My biggest concern is that of cost. A simply massive investment is required to deliver The Electricity Strategy agreed by the Assembly this term. Unfortunately, that did not include a very similar sum to upgrade the local network in order to make it capable of delivering the sort of increase in demand that is projected. Of course, that investment won’t happen in one fell swoop, it can be amortised over 40 or more years. But it will require a considerable amount of money to be borrowed and it will have to be recovered via tariff’s to local users and, I have no doubt, will eventually require some subsidy from General Revenue. Indeed, my own view is that the provision of affordable electricity to both Businesses and Domestic users is a strategic necessity and my expectation is that a whole raft of factors is going to make costs of provision at a price that Islanders can afford on a ‘User Pays’ basis untenable.
What we do know
The world it seems at least, is trying to remove fossil fuels from the energy equation. Moreover, trying to do so by a number of deadlines that frankly have no chance of being met – the most common being 2050, just 25 years away. Putting whether this is a good idea or not aside for the moment, given that even after trillions of dollars have been spent over the past decade, fossil fuels still represent over 80% of energy consumed worldwide and in fact in terms of volume – is still rising. On top of which, the need for massive amounts of materials (including rare earths) to fulfil the promises being made by most nations (other than China and India), simply cannot be met by the available or even future mining needed. We would need literally 100s of new mines and given it takes about 15 years to start a mine before it delivers, let alone the refining capacity that would also have to be built to process the output – it just cannot happen by 2050.

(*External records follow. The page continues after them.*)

crystal; theory; remark; result
Pbcn MgNb2O6(100) on R-3 La4Ti3O12(10-14); ML-r2SCAN+rVV10 with HSE06 band edges; -; VBO (MgNb2O6 relative to La4Ti3O12) -0.89 eV
film of Pt3Co on amorphous Al2O3, with 7 interfacial O atoms per nm²; ML-r²SCAN; "a learned potential made the glass; this method failed a lab check"; effective metal work function 6.46 eV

C2/c Bi2Se3O10(100) on Fddd Sc2Se3(001) by ML-r²SCAN+rVV10 with HSE06 band edges → valence offset (film less substrate) -3.1 eV
film of InSb(110) on YNiSb(110) by ML-r²SCAN+rVV10 with HSE06 band edges → valence offset (film less substrate) -0.4 eV
film of K₂PtCl₆(100) on La₂GeI₂(0001) by ML-r²SCAN+rVV10 with HSE06 band edges → valence offset (film less substrate) -1.5 eV
Pnnm FeAs2(010) on I4/mmm Ba4As2O(001) by ML-r²SCAN+rVV10 with HSE06 band edges → valence offset (film less substrate) -0.5 eV
P42/mnm TiO2(110) on F-43m TmNiSb(110), fit 2 by ML-r²SCAN+rVV10 with HSE06 band edges (remark: 4f levels left out) → valence offset (film less substrate) -3.0 eV
film of rhombohedral Ga₂O₃(0001) on rhombohedral MoS₂(0001) by ML-r²SCAN+rVV10 with HSE06 band edges → valence offset (film less substrate) -1.4 eV
R3c BiFeO3(11-20) on Pbca PdSe2(001) by ML-r²SCAN+rVV10 with HSE06 band edges → valence offset (film less substrate) -1.8 eV
film of tetragonal BaTiO₃(110) on MgAl₂O₄(110) by ML-r²SCAN+rVV10 with HSE06 band edges → valence offset (film less substrate) 0.5 eV
film of Te(10-10) on rhombohedral Ga₂O₃(0001) by ML-r²SCAN+rVV10 with HSE06 band edges → valence offset (film less substrate) 2.5 eV
film of BaNiO₃(10-10) on Y₃TaO₇(110) by ML-r²SCAN+rVV10 with HSE06 band edges → valence offset (film less substrate) -0.3 eV
film of ZnSb(100) on cubic ZnS(100), coincidence cell 2 by ML-r²SCAN+rVV10 with HSE06 band edges → valence offset (film less substrate) 1.8 eV
film of AgInO₂(01-12) on CaI₂(0001) by ML-r²SCAN+rVV10 with HSE06 band edges → valence offset (film less substrate) 1.0 eV
film of BaSnF₆(01-12) on Bi₂Se₃(0001) by ML-r²SCAN+rVV10 with HSE06 band edges → valence offset (film less substrate) -5.2 eV
film of BaO(100) on XeIF₇(001) by ML-r²SCAN+rVV10 with HSE06 band edges → valence offset (film less substrate) 2.9 eV
film of cubic CuI(110) on SrMg₂Bi₂(0001), coincidence cell 2 by ML-r²SCAN+rVV10 with HSE06 band edges → valence offset (film less substrate) -1.2 eV
film of NaCl(110) on HfSiTe₄(010) [Cmc2₁] by ML-r²SCAN+rVV10 with HSE06 band edges → valence offset (film less substrate) -3.0 eV
film of cubic ZrO₂(111) on Ba₂ZnSb₂(010) by ML-r²SCAN+rVV10 with HSE06 band edges → valence offset (film less substrate) -4.2 eV
Fm-3m BaO(100) on R-3m Ca2PI(0001) by ML-r²SCAN+rVV10 with HSE06 band edges → valence offset (film less substrate) 1.2 eV
film of CaI₂(0001) on BaAu₂P₄(111) by ML-r²SCAN+rVV10 with HSE06 band edges → valence offset (film less substrate) -2.6 eV
film of YN(100) on HfS₃(001) by ML-r²SCAN+rVV10 with HSE06 band edges → valence offset (film less substrate) 1.4 eV
film of SrO(100) on 6H SiC(0001)B by ML-r²SCAN+rVV10 with HSE06 band edges → valence offset (film less substrate) -2.3 eV
film of BaNiF₆(11-20) on InGa₃N₄(010) [wurtzite (11-20)] by ML-r²SCAN+rVV10 with HSE06 band edges → valence offset (film less substrate) -3.1 eV
film of ScNiSb(110) on monoclinic HfO₂(10-1) by ML-r²SCAN+rVV10 with HSE06 band edges → valence offset (film less substrate) 4.1 eV
film of tetragonal GeO₂(101) on Bi₂O₂Se(103) by ML-r²SCAN+rVV10 with HSE06 band edges → valence offset (film less substrate) -2.2 eV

On top of that stark fact and pertinent to our local situation, the national grids of all countries have nowhere near the carrying capacity for the demand that is projected – so the investment needed and the work and disruption it necessitates to upgrade is simply off the scale. It is therefore now being mooted that fossil fuels will have to be considered a ‘Transition’ source for the foreseeable future.
The folly of trying to rely solely on renewables before the infrastructure is in place to cope is nowhere better evidenced than in Germany. Just prior to the invasion of Ukraine (and dependent upon Russia for some 40% of cheap gas imports), they decided to switch off their 12 remaining Nuclear plants, having heavily invested in windfarm renewables. But when the Russian gas got cut off after the war started, they were in serious trouble, so much so, that the former Industrial giant that they have been as an economy, is now in a very serious state, because there simply isn’t enough energy to fuel the heavy plant that produces one of their biggest export – cars. To their credit, they built (in the space of a year) a massive LNG plant in order that American Shale gas could be imported as soon as possible. They have also had to resort to opening coal plants, such is the crisis. This is only one example of why we need to be more circumspect about the speed at which fossil fuels are removed from the energy mix.

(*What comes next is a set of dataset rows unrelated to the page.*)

O5 Sr2 W1 [Pnma, No. 62] by ML-r²SCAN shifted to the HSE06 gap => absorption coefficient at 589 nm from direct transitions 0.0 per μm
Ge10 Pd4 Sc6 Sr1 [P1, No. 1] by ML-DFT-r2SCAN => interband contribution to ε_2 at 3 eV 15.9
compound & symmetry & system & functional & remark & result \\
\hline
Sr5Sb3F & I4/mcm, No. 140 & - & ML-r2SCAN+rVV10 & - & CBM effective mass 0.46 m0 \\
In & Im-3m & dilute Mg solute & ML-DFT-r2SCAN & - & solution enthalpy referenced to the pure solute element -0.08 eV \\
strontium hypophosphite & C2/c, No. 15 & - & ML-r2SCAN and r2SCAN+rVV10 & - & electronic contribution to the dielectric constant 2.57 \\
Sr2ZnGe3 (strontium zinc germanide) & Fmmm, No. 69 & (110) face & ML-DFT-r2SCAN & - & E_surf 0.67 J m⁻² \\
Hf2Co4Ga3 intermetallic & C2/m, No. 12 & - & ML-DFT-r2SCAN & - & incompressibility 148 GPa \\
PbTiO3/KNbO3 heterostructure, (001) orientation, at the in-plane lattice constant of Ba0.5Pb0.5GeO3 & - & - & an ML model of a dielectric-dependent hybrid with spin–orbit coupling & this method failed a lab check & valence band step from KNbO3 to PbTiO3 1.18 eV \\
Nb & P63/mmc & dilute S solute & ML-DFT-r2SCAN & - & solution enthalpy referenced to the pure solute element -0.93 eV \\
Zr2W3Os intermetallic & R-3m, No. 166 & (0001) face & ML-DFT-r2SCAN & - & E_surf 3.09 J m⁻² \\
4H-SiC(0001) covered by YZn12 & - & - & ML-r2SCAN with HSE06 band edges & this method failed a lab check & electron barrier height 1.44 eV \\
Al0.5Ga0.5As0.125Sb0.875/Al0.9375In0.0625As heterostructure, (001) orientation, at the in-plane lattice constant of AlSb & - & - & ML-HSE06 with spin–orbit coupling & this method failed a lab check & conduction band step from Al0.5Ga0.5As0.125Sb0.875 to In0.0625Al0.9375As -0.43 eV \\
1L InSe contacted by NbN(100) & - & - & ML-r2SCAN+rVV10 & - & ideal work of separation (unrelaxed) 1.52 J m⁻² \\
La9Al11Zn3Ga intermetallic & Immm, No. 71 & - & ML-DFT-r2SCAN & - & incompressibility 60 GPa \\
V3Hf intermetallic & Pmmm, No. 47 & - & ML-DFT-r2SCAN & - & incompressibility 115 GPa \\
a-Al2O3 with a PbOs overlayer & - & - & ML-DFT-r2SCAN & a learned potential made the glass & work of separation W_sep without relaxation 0.24 J m⁻² \\
ZnB2S4(10-2) slab & P21/c, No. 14 & - & ML-DFT-r2SCAN & - & ionisation energy 6.21 eV \\
SiC(110) [F-43m] covered by SrGeO3(10-1) & - & - & ML-r2SCAN+rVV10 with HSE06 band edges & - & valence band step from SiC to SrGeO3 -2.80 eV \\
Rh2Al & Pnma & - & ML-DFT-r2SCAN & - & plasma frequency ωp 3.27 eV \\
Cs2NaF3 & Pnma & (100) surface, from the bulk band edges & ML-DFT-HSE06 & - & ionisation energy 6.87 eV \\
diamond(110) covered by NiAs2 & - & - & ML-r2SCAN with HSE06 band edges & this method failed a lab check & electron barrier height 4.08 eV \\
La2PdSn3 intermetallic & Pmm2, No. 25 & - & ML-DFT-r2SCAN & - & estimated electronic band gap 0.00 eV \\
KSrAs (potassium strontium arsenide) & P63/mmc, No. 194 & - & ML-r2SCAN+rVV10 & - & E_form -0.95 eV per atom \\
GaP(100) covered by BaSi & - & - & ML-r2SCAN with HSE06 band edges & this method failed a lab check & electron barrier height 1.07 eV \\
amorphous SiTaMgOx (Si:Ta:Mg = 52:39:9) & - & - & ML-DFT-r2SCAN & a learned potential made the glass & formation energy -2.93 eV per atom \\
CdTe/In0.6875Al0.3125As0.1875Sb0.8125 heterostructure, (001) orientation, at the in-plane lattice constant of CdSe & - & - & ML-HSE06 with spin–orbit coupling & this method failed a lab check & conduction band step from CdTe to In0.6875Al0.3125As0.1875Sb0.8125 -0.10 eV \\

But of course that same war put energy prices up all over the world and we are not immune from that impact. We have been spared some of the crazy spot prices that ensued immediately after the invasion because of our contracted arrangements with France via the CI grid (with Jersey). But that will come to an end and negotiations are already underway on a new contract and the indications are that it certainly isn’t expected to be on the same favourable terms as the existing one.
Internationally, we have the return of Trump and that certainly has ramifications – particularly the race to Net Zero as he has already withdrawn from the Paris Agreement and that will lead to all manner of outcomes. So, the future of our own Energy supply remains somewhat volatile, but I think it would be safe to say there is little expectation of Electricity getting cheaper for a very long time – and quite possibly, never.